**What the exercise asks**
Check the statements against the minutes of the GPU Web meeting. For each one, reply yes or no and quote the deciding words of the minutes exactly.
1. The meeting was held at a Google Hangout.
2. The goal of NXT's design is to maximize copies.
3. A meeting is planned for next week.

- From: Corentin Wallez <cwallez@google.com>
- Date: Tue, 28 Nov 2017 15:23:22 -0500
- To: public-gpu <public-gpu@w3.org>
- Message-ID: <CAGdfWNMm9BK16fi06eFY=qd+Q61-RTxaCtxeB33h6z-FP0t1ig@mail.gmail.com>
GPU Web 2017-11-15
Chair: Dean
Scribe: Ken w/ help from Kai
Location: Google Hangout
Minutes from last meeting
<https://docs.google.com/document/d/1oI7_SbWYs2bO0D4NqjOd8L7wAqNAswZa2nDfE1xmy9M>
TL;DR
-
Recap of the WASM CG meeting.
-
Status updates:
-
Apple: Has codegen from Secure HLSL to SPIR-V
-
Google: Wrote docs about NXT memory barriers and buffer mapping.
-
Resource upload/mapping
-
Goal of NXT’s design is to minimize copies. Explanation of the
transition concept.
-
Having resources being mapped is the best way to minimize copies in
UMA.
-
Discussion of having all resources be stageable vs. requiring a
creation flag. Become discussion of hints vs. explicit parameters.
-
NXT’s design uses a callback to signal when the mapped buffer is
ready, discussion whether this is necessary to avoid CPU-GPU races.
-
No meeting next week.
Tentative agenda
-
Administrative stuff (if any)

**Data shown**
formula & symmetry & functional & remark & electronic density of states near the Fermi level (within about 0.4 eV) [states/eV per atom] & maximum local spin moment [μ_B] & largest single-atom μ$_{orb}$ (magnitude) [μ_B] \\
\hline
MnCo$_{2}$Al$_{3}$ & Cmmm & PBEsol+SOC & not the ground state & 0.858 & 2.050 & 0.056 \\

**Output for this task**
1. Yes: "Location: Google Hangout"
2. No: "Goal of NXT’s design is to minimize copies."
3. No: "No meeting next week."